In 2021, the Department of Education opened an investigation into the Pasco County school district to determine if it violated FERPA by sharing educational records of students with the sheriff’s office. The information was used to compile a list of “at-risk” students based on grades, discipline and attendance records. The Pasco County School Board quickly revised their policy to prevent law enforcement from accessing these educational records.

Several of those supporting the proposal shared the belief that having law enforcement in schools helps teach children to have a positive relationship with police as they grow older. One commenter, Robert Schmidt, said he believed that putting safety in the hands of law enforcement will allow for administrators and teachers within the district to solely focus on providing students with a higher quality of education.

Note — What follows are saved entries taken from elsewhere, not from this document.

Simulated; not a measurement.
{"formula": "TlTcH2Cl8", "space_group": "C2/m", "property": "orbital make-up of the electronic states", "method": {"name": "r²SCAN+rVV10, with Löwdin's projections of the states", "program": "our DFT code", "known_error": "In our tests on 61 crystals, our DFT code and VASP agreed within 0.05 eV on a centre and 1 point on a share nine times in ten, but another choice of orbitals often changes a share by 10 to 60% of itself, and typically moves a centre by 0.1 eV, or by 0.3 for an early metal's d and 0.7 for a metal's p."}, "notes": ["Our DFT code projects the states on free atoms' orbitals, made orthogonal by Löwdin's method, and our own script averages over energy, so counts and shares are approximate.", "A shell's centre is the mean energy of the middle 80% of its filled states, over all its element's atoms, and its marks are the means around their 10% and 90% points. Its count includes its share of the bonds, so a formally empty shell has one too.", "Energies are from the valence-band top, and states are counted down to −12 eV, or −17 for Tl 6s, Tl 6p and Cl 3p. A shell may have gaps between its marks, so its centre is a mean and needn't be a level. Weight in a distant band can pull a mark far out, and the centre too.", "The shares of the highest filled and the lowest empty state are means over any states that are degenerate with them. Those within 0.3 eV can differ, since a flatter band nearby can outweigh that state.", "The rest of the states lies in shells that aren't named, such as most elements' outer s, or in no orbital, as between the atoms. Most metals' empty p shells aren't projected on, so their neighbours' counts and shares take in part of that weight.", "These states are calculated without spin–orbit coupling, which would split Tl 6p.", "The remaining notes are on the crystal's structure and ground state.", "Without a U, the gap in r²SCAN+rVV10 of a compound with moments on an open d shell can be several times too narrow.", "r²SCAN+rVV10 can choose the wrong magnetic order, or give one to a crystal that really has none."], "structure": {"cell": {"a": 10.042, "b": 7.267, "c": 7.726, "beta": 94.74}, "sites": [["Tl", "2a", 0, 0, 0], ["Tc", "2c", 0, 0, 0.5], ["H", "4i", 0.2739, 0, 0.7918], ["Cl", "4i", 0.2339, 0, 0.5254], ["Cl", "4i", 0.2968, 0, 0.9643], ["Cl", "8j", -0.0007, 0.2283, 0.2849]], "relaxed_in": "r²SCAN+rVV10", "starting_structure": "a calculated one from the Alexandria database"}, "values": {"filled_shells": {"Tl 6s": {"electrons_per_atom": 1.6, "centre_eV": -4.82, "lower_mark_eV": -7.6, "upper_mark_eV": -0.7}, "Tl 6p": {"electrons_per_atom": 1.0, "centre_eV": null, "lower_mark_eV": null, "upper_mark_eV": -2.6}, "Tc 4d": {"electrons_per_atom": 5.2, "centre_eV": -3.56, "lower_mark_eV": -5.3, "upper_mark_eV": -0.8}, "H 1s": {"electrons_per_atom": 0.5, "centre_eV": -6.49, "lower_mark_eV": -6.6, "upper_mark_eV": -5.9}, "Cl 3p": {"electrons_per_atom": 5.3, "centre_eV": -3.17, "lower_mark_eV": -5.7, "upper_mark_eV": -1.6}}, "shares_within_0.3_eV_of_the_valence_band_top_percent": {"Cl 3p": 53, "Tl 6s": 38, "Tc 4d": 7, "Tl 6p": 1, "the rest": 2}, "shares_within_0.3_eV_of_the_conduction_band_bottom_percent": {"Cl 3p": 52, "Tl 6s": 35, "Tc 4d": 11, "the rest": 2}, "shares_of_the_highest_filled_state_percent": {"Cl 3p": 58, "Tl 6s": 41, "the rest": 2}, "shares_of_the_lowest_empty_state_percent": {"Cl 3p": 56, "Tl 6s": 43, "the rest": 2}}, "ground_state": {"method": "r²SCAN+rVV10", "program": "our DFT code", "energy_above_hull_meV_per_atom": 35, "magnetic_order": "antiferromagnetic"}, "notes_on_the_results": {"notes": ["Part of Tl 6p lies far down, among the s bands, which pull its lower mark down to −16.1 eV, and can pull its centre too, which comes out at −7.43 eV, so neither is given as a value."]}, "run_times": {"this_property": ["Our DFT code, r²SCAN+rVV10 single point with density of states (24 atoms, 48 k-points, 384-point k-mesh for the density of states, spin-polarised): 1.7 min on 16 vCPUs (Intel Xeon)."]}}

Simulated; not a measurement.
{"formula": "RaCoTeO6", "space_group": "C2", "property": "orbital make-up of the electronic states", "method": {"name": "r²SCAN+U (U = 2.3 eV on Co), with Löwdin's projections of the states", "program": "our DFT code", "known_error": "In our tests on eleven compounds of Cr to Ni, VASP's U, which acts on other orbitals than our DFT code's, gave the d states 1 to 9 points more of the valence edge, in one made the lowest empty state another band's, and moved the d states' centre up by up to 0.4 eV and the anion's p down by up to 0.6 in the five where those were compared, while another choice of orbitals often changes a share by 10 to 60% of itself."}, "notes": ["Our DFT code projects the states on free atoms' orbitals, made orthogonal by Löwdin's method, and our own script averages over energy, so counts and shares are approximate.", "A shell's centre is the mean energy of the middle 80% of its filled states, over all its element's atoms, and its marks are the means around their 10% and 90% points. Its count includes its share of the bonds, so a formally empty shell has one too.", "What a shell has below the lowest energy that is counted, as in the 2s bands of N, O and F, is left out, so its count can be short.", "Energies are from the valence-band top, and states are counted down to −12 eV, or −17 for Te 5s. A shell may have gaps between its marks, so its centre is a mean and needn't be a level. Weight in a distant band can pull a mark far out, and the centre too.", "The U lowers the filled states of the shell that it acts on and raises the empty ones, so these figures depend on its size.", "The shares of the highest filled and the lowest empty state are means over any states that are degenerate with them. Those within 0.3 eV can differ, since a flatter band nearby can outweigh that state.", "The rest of the states lies in shells that aren't named, such as most elements' outer s, or in no orbital, as between the atoms. Most metals' empty p shells aren't projected on, so their neighbours' counts and shares take in part of that weight.", "The empty d shell of Ra is projected on for the shares, and not for the counts.", "The d shell of Ra is wide enough to take in part of the neighbours' states, so its weight in the filled states can be too high.", "These states are calculated without spin–orbit coupling, which would split Te 5p.", "The remaining notes are on the crystal's structure and ground state.", "The crystal's structure is within 0.1 Å of space group P312.", "Nearly all the compounds of Ra from which the hull is built are copies of like elements' compounds, so a missing competing phase is likelier than usual.", "In our tests on oxides, the gap in r²SCAN with a U missed measured ones by 0.5 eV on average, and was about as often too wide as too narrow.", "r²SCAN+U can choose the wrong magnetic order, or give one to a crystal that really has none.", "With a U, an order of the d orbitals can distort a crystal far more than it really does."], "caution": "The crystal's structure or ground state is in some doubt; see the notes after the results.", "values": {"filled_shells": {"Co 3d": {"electrons_per_atom": 6.9, "centre_eV": -3.15, "lower_mark_eV": -5.5, "upper_mark_eV": -0.5}, "Te 5s": {"electrons_per_atom": 0.7, "centre_eV": -9.06, "lower_mark_eV": -9.6, "upper_mark_eV": -6.7}, "Te 5p": {"electrons_per_atom": 1.2, "centre_eV": -5.01, "lower_mark_eV": -5.7, "upper_mark_eV": -2.5}, "O 2p": {"electrons_per_atom": 5.0, "centre_eV": -2.34, "lower_mark_eV": -5.7, "upper_mark_eV": -0.5}}, "shares_within_0.3_eV_of_the_valence_band_top_percent": {"O 2p": 69, "Co 3d": 27, "Ra 6d": 1, "the rest": 2}, "shares_within_0.3_eV_of_the_conduction_band_bottom_percent": {"Co 3d": 62, "O 2p": 31, "Ra 6d": 1, "Te 5p": 1, "the rest": 4}, "shares_of_the_highest_filled_state_percent": {"O 2p": 69, "Co 3d": 28, "Te 5p": 1, "the rest": 2}, "shares_of_the_lowest_empty_state_percent": {"Co 3d": 79, "O 2p": 17, "Ra 6d": 1, "Te 5p": 1, "Te 5s": 1, "the rest": 1}}, "structure": {"cell": {"a": 5.101, "b": 8.762, "c": 6.015, "beta": 90.54}, "sites": [["Ra", "2a", 0, 0, 0], ["Co", "2b", 0, 0.6701, 0.5], ["Te", "2b", 0, 0.3329, 0.5], ["O", "4c", 0.1097, 0.5032, 0.6806], ["O", "4c", 0.1888, 0.8024, 0.6799], ["O", "4c", 0.1976, 0.1918, 0.681]], "relaxed_in": "r²SCAN+U (U = 2.3 eV on Co)", "starting_structure": "a guess, made by putting other elements into another crystal's structure, with its cell estimated from like compounds, by learned potentials and a fit to DFT's volumes"}, "ground_state": {"method": "r²SCAN+U", "program": "our DFT code", "energy_above_hull_meV_per_atom": 4, "magnetic_order": "antiferromagnetic"}, "notes_on_the_results": {"notes": ["The remaining notes are on the crystal's structure and ground state.", "The crystal's relaxation began in space group P312 with 9 atoms in the primitive cell, and didn't keep that symmetry.", "The electrons with a U may settle in several states, and this is the lowest that a search found in this cell."]}, "run_times": {"this_property": ["Our DFT code, r²SCAN+U single point with density of states, 2 runs (18 atoms, 96 k-points, 768-point k-mesh for the density of states, spin-polarised): 4.5 to 5.9 min each on 16 vCPUs (Intel Xeon).", "Of these, the runs added for the analysis of the shells (methods run: r²SCAN+U) used 95 vCPU-minutes.", "Of these, the runs added for the analysis of the band edges (methods run: r²SCAN+U) used 72 vCPU-minutes.", "A calculation may also rest on runs that weren't added for it."]}}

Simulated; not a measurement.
{"fragment": "SiIN(CH3)2", "formula": "SiC2H6NI", "face": "ZrSi₂(021)", "about": "Part of a network of reactions for the thermal atomic layer deposition of ZrSi2 on itself. The slab was cut from the crystal at rev-vdW-DF2's lattice (a = 3.698, b = 14.789, c = 3.674 Å), and is 8.9 Å thick, with its lowest 56% of atoms held and Si outermost. In rev-vdW-DF2 it had the lowest surface energy, by only 2.8%, of 36 endings of 9 low-index faces that aren't polar, each in its smallest cell, at chemical potentials midway between those of the film's equilibria with its two neighbouring solids. In rev-vdW-DF2's tests of this slab with Cl, CO and an adatom, a finer k-mesh than the energies' moved an energy of adsorption by up to 0.02 eV (1.3%), a wider cell (where the site was the same) by 0.03 eV (2.3%), and more held layers by 0.10 eV (7.1%), where the percentages are of those energies' mean size.", "method": "Plane-wave PAW DFT. rev-vdW-DF2 made the structures and vibrations, from starts that learned potentials proposed, and r²SCAN+rVV10, optB88-vdW and RPBE are single points on those structures. optB88-vdW is close kin to rev-vdW-DF2, so their agreement shows little, and RPBE has no dispersion, so it binds large fragments too weakly. A star marks what is adsorbed. Each fragment is alone in its cell on a clean face, where a film that grows is crowded and rough. Energies are electronic, with no zero-point energy unless they say so. The slab is Zr18Si36, with its lowest 30 atoms held, in a cell of 0.92 nm² by 27.5 Å, with a dipole correction. Its k-mesh is 2×2 shifted for structures and 3×3 for energies, which are extrapolated from a Gaussian smearing of 0.2 eV. Each energy had a search for lower electronic states. rev-vdW-DF2's also tested for a magnet, and the other methods have spin only where it found one. Free molecules and solids were relaxed in rev-vdW-DF2 too, in cells and meshes of their own, and each method has one cutoff for them and the slab. Atoms count as bonded within 1.22 times the sum of their covalent radii plus 0.1 Å, and hollows of different stacking aren't told apart.", "search": "The learned potential PET-MAD relaxed 112 starts, which were made by docking it at random sites. It then tried 96 changes to the lowest. Another learned potential relaxed 144 more starts. DFT relaxed 5 of the proposed structures.", "known_errors": ["Against 9 binding energies of H, O and small molecules on Ru, Rh and Ir, derived from measurements, the mean absolute error was 0.33 eV (29% of the mean size) in rev-vdW-DF2, 0.49 (43%) in r²SCAN+rVV10, 0.33 (29%) in optB88-vdW and 0.29 (25%) in RPBE. In rev-vdW-DF2, all of them were too strong. RPBE's error is mostly that of NH₃ and two alkanes, which it binds too weakly or not at all. In rev-vdW-DF2, 7 differences between them of over 0.2 eV (0.61 on average) were 25% off, and 100% had the right sign. So rev-vdW-DF2 missed our pass mark (0.2 eV and 25%, with differences under 50% off and 85% right in sign). Trends between faces are barely tested. No measured case had a halogen, a precursor or a large ligand, or was on Mo or a compound.", "A random 75 early fragments were searched again, about three times as hard and from another seed. In rev-vdW-DF2 that found a state over 0.1 eV lower (3% of a mean formation energy) in 6 of them, by at most 0.8 eV. The larger ones among them had had about 50 to 65 starts on PET-MAD, where later ones have 112."], "first_starts_that_became_something_else_on_PET-MAD": {"SiN(CH3)2* + I*": 49}, "formation_energy_eV": {"reaction": "2 CH4(g) + NH3(g) + SiH4(g) + HI(g) → SiIN(CH3)2* + 5 H2(g)", "rev-vdW-DF2": -0.56, "r²SCAN+rVV10": -0.43, "optB88-vdW": -0.59, "RPBE": 1.01, "range": "1.60 eV, 247% of their mean size (0.16 eV without RPBE)", "signs": "differ"}, "in_rev-vdW-DF2": {"bonded": "Si to 2 Si and 1 Zr", "bonds_to_the_slab_Å": {"Si10–Si(s)": [2.39, 2.39], "Si10–Zr(s)": [3.3]}, "own_bonds_Å": {"C1–N5": 1.46, "N5–C6": 1.46, "N5–Si10": 1.72, "Si10–I11": 2.6}, "bader_charge_e": -0.15, "bader_charges_e": {"C1": 0.34, "N5": -1.47, "C6": 0.34, "Si10": 1.06, "I11": -0.46}, "work_function_eV": {"clean": 4.95, "with_it": 4.49}, "d_band_centre_of_the_bonded_atoms_when_clean_eV": 1.29, "largest_move_of_a_slab_atom_Å": 0.11, "wavenumbers_cm-1": "27 32 52 56 68 77 136 186 201 219 261 296 355 377 656 963 1047 1070 1116 1153 1259 1389 1412 1416 1428 1440 1460 2879 2885 2921 2928 2983 2985", "poses_and_their_eV_above_it_on_the_structures_mesh": [["Si to 2 Si and 1 Zr", 0.0], ["Si to 2 Si and 2 Zr", 0.0], ["Si to 2 Si and 1 Zr; I to 1 Zr", 0.01], ["Si to 2 Si and 2 Zr; I to 1 Zr", 0.03], ["N to 1 Si; Si to 2 Si and 1 Zr", 0.03]], "structure_Å": "C1 0.00 0.00 2.79; H2 0.81 0.53 2.26; H3 0.31 -0.12 3.85; H4 -0.91 0.63 2.77; N5 -0.27 -1.28 2.16; C6 -1.36 -2.02 2.79; H7 -1.12 -2.26 3.85; H8 -2.29 -1.42 2.77; H9 -1.54 -2.97 2.26; Si10 0.85 -2.04 1.10; I11 2.63 -3.24 2.57; Zr(s) 2.73 -3.30 -1.30; Si(s) 2.04 -0.67 -0.46; Si(s) 0.04 -3.65 -0.46"}, "run_times": ["a search for a fragment's poses with the learned potential PET-MAD (65 atoms): 512 s on 16 vCPUs (AMD EPYC).", "relaxations with a learned potential, and not DFT (65 atoms): 23 s on one shared H100.", "rev-vdW-DF2 relaxation of a slab, 6 runs (54 to 65 atoms): 18 to 161 s each on 16 vCPUs (AMD EPYC, Intel Xeon).", "rev-vdW-DF2 single point on a slab, with a search for lower electronic states, 4 runs (54 to 65 atoms): 10 to 330 s each on 16 vCPUs (AMD EPYC, Intel Xeon).", "r²SCAN+rVV10 single point on a slab, with a search for lower electronic states, 2 runs (54 to 65 atoms): 78 to 227 s each on 16 vCPUs (AMD EPYC, Intel Xeon).", "optB88-vdW single point on a slab, with a search for lower electronic states, 2 runs (54 to 65 atoms): 30 to 75 s each on 16 vCPUs (AMD EPYC, Intel Xeon).", "RPBE single point on a slab, with a search for lower electronic states, 2 runs (54 to 65 atoms): 20 to 42 s each on 16 vCPUs (AMD EPYC, Intel Xeon).", "rev-vdW-DF2 force constants of an adsorbate by finite differences in the DFT code, 2 runs (65 atoms): 316 to 333 s each on 16 vCPUs (AMD EPYC)."]}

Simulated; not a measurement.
{"formula": "MgZnSe2", "space_group": "Pmn2_1", "property": "point defect", "of": {"defect": "interstitial Se"}, "method": {"name": "HSE06 supercell at one k-point, with the atoms held where r²SCAN+rVV10 left them after a search in PBEsol, and corrected for its size", "program": "VASP 6.6.1, with our DFT code for the band gap and the permittivities, and pydefect 0.10.1 for the correction", "known_error": "This sort of defect wasn't checked systematically, but donors' levels deeper than 0.1 eV were 0.3 eV from measured ones on average, and anion vacancies' 0.5 eV."}, "notes": ["Charges from +2 to −2 were calculated, in a supercell of 48 atoms whose images lie 9.8 Å apart. There, at one mean-value k-point, away from Γ, VASP relaxed 16 defect structures with PBEsol, and then, with r²SCAN+rVV10, the best at each charge that the defect held. A relaxation stops, often at its first step in the second functional, once it is predicted to gain under 4 meV more in the first or 8 meV in the second, and that gain is counted. One that runs out of steps may have up to 50 meV left. The size correction (after Kumagai and Oba) uses a static permittivity of 7.6 to 8.2 by axis.", "VASP then ran HSE06 on six of the defect's structures and on the perfect cell, with the atoms held. Those are the states that were stable in r²SCAN or might become so, and the hybrid hasn't tested any other charge. The valence-band top is the perfect cell's highest level, moved by r²SCAN's step from its k-point to the true top, and the gap of 3.0 eV is HSE06's by our DFT code.", "Each charge's spin was chosen at a k-point that splits degenerate levels, and in PBEsol unless another came close there, so a higher one may be the true one. Only its likeliest places were calculated, so a lower one may have been missed. Only the nearest neighbours are listed, so longer bonds may be left out.", "The remaining notes are on the crystal's structure and ground state.", "The gap in r²SCAN+rVV10 is typically 20 to 30% too narrow, by our tests."], "caution": "Some of these results are doubtful; see the notes after them.", "values": {"host_band_gap_eV": 3.01, "stable_charges": [1, 0, -2], "transition_levels": [{"charges": "+1/0", "above_valence_band_eV": 0.45, "below_conduction_band_eV": 2.55}, {"charges": "0/-2", "above_valence_band_eV": 2.79, "below_conduction_band_eV": 0.22}]}, "structure": {"cell": {"a": 4.079, "b": 7.131, "c": 6.657}, "sites": [["Mg", "2a", 0, 0.0864, 0], ["Zn", "2a", 0, 0.4209, 0.499], ["Se", "2a", 0, 0.0958, 0.6168], ["Se", "2a", 0, 0.4262, 0.129]], "relaxed_in": "r²SCAN+rVV10", "starting_structure": "a calculated one from the Alexandria database"}, "ground_state": {"method": "r²SCAN+rVV10", "program": "our DFT code", "energy_above_hull_meV_per_atom": 27, "magnetic_order": "none"}, "notes_on_the_results": {"notes": ["As the Fermi level rises through the gap, the defect's charge goes from +1 to 0, then −2. (+1/0) lies 0.45 eV above the valence-band top and 2.55 eV below the conduction-band bottom. (0/−2) lies 2.79 eV above the valence-band top and 0.22 eV below the conduction-band bottom. It takes more than one electron at once (negative U), and there the charge −1 lies 0.31 eV higher.", "Counting from the valence-band top, the study from r²SCAN+rVV10's energies, in the same gap, has (+1/0) at 0.53 eV; (0/−2) at 2.72 eV.", "At a charge of −2, it has 3 Mg at 2.57 to 2.67 Å, 3 Zn at 2.65 to 2.72 Å and 3 Se at 3.07 Å. At a charge of 0, it has 1 Zn at 2.36 Å, 1 Se at 2.42 Å and 1 Mg at 2.64 Å, and one Se atom has moved 1.2 Å away from it. At a charge of +1, with one unpaired electron and 68% of the atoms' spin on two Se, it has 1 Se at 2.36 Å, 1 Zn at 2.43 Å and 1 Mg at 2.78 Å, and one Se atom has moved 1.2 Å away from it.", "That near the conduction-band bottom, and at so high a charge, (0/−2) may not lie in the gap at all, given the error of the correction for the cell's size.", "HSE06 often makes so wide a gap too narrow, by a few tenths of an eV or, in the widest, by over 2 eV, so levels may lie further from one edge or both than is given, and one just inside the true gap may be missed.", "Another form of this crystal is 3 meV per atom lower, so this one may be unstable to a distortion that this supercell can't hold."]}, "run_times": {"this_property": ["Our DFT code, r²SCAN single point, 2 runs (8 atoms): 9 s (54 k-points) and 15 s (192 k-points) on 4 vCPUs (AMD EPYC).", "Our DFT code, r²SCAN single point with band energies, 3 runs (8 atoms): from 8 s (54 k-points, bands at 4 k-points) to 15 s (108 k-points, bands at 4 k-points) on 4 vCPUs (AMD EPYC), summing to 37 s.", "Our DFT code, HSE06 single point (8 atoms, 54 k-points): 28 s on 16 vCPUs (AMD EPYC).", "Our DFT code, r²SCAN DFPT Γ-point phonons, permittivity and Born charges with their ground state (8 atoms, 90 k-points, further k-points of its own for the field's response): 63 s on 16 vCPUs (AMD EPYC).", "pydefect, finite-size charge corrections, 27 runs: 2 to 3 s each on 4 vCPUs (AMD EPYC), summing to 62 s.", "Its runs, timed or not, include those on the perfect crystal, and the semilocal search for the defect's structures."]}}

“The proposal provides incredible flexibility for the school system and does not estrange our current school safe school staff. It puts law enforcement where it needs to be and school administrators where they need to be,” he said.

The superintendent said input and advice from law enforcement agencies already is a crucial part of the district’s security plan.

“I want to make sure it’s clear that we are looking for, as per policy, input from representatives of local law enforcement agencies,” she said. “That’s a critical part of this.”

Gullet shared her intention to form a committee made up of staff, students, parents and law enforcement to discuss this proposal, but also school security as a whole to ensure that the district can be fully prepared and prevent emergencies before they happen.

“There’s not an emergency, but we need to move with a sense of urgency forward,” she said. “I think everyone in this audience, as well as our community at large, agrees with that.”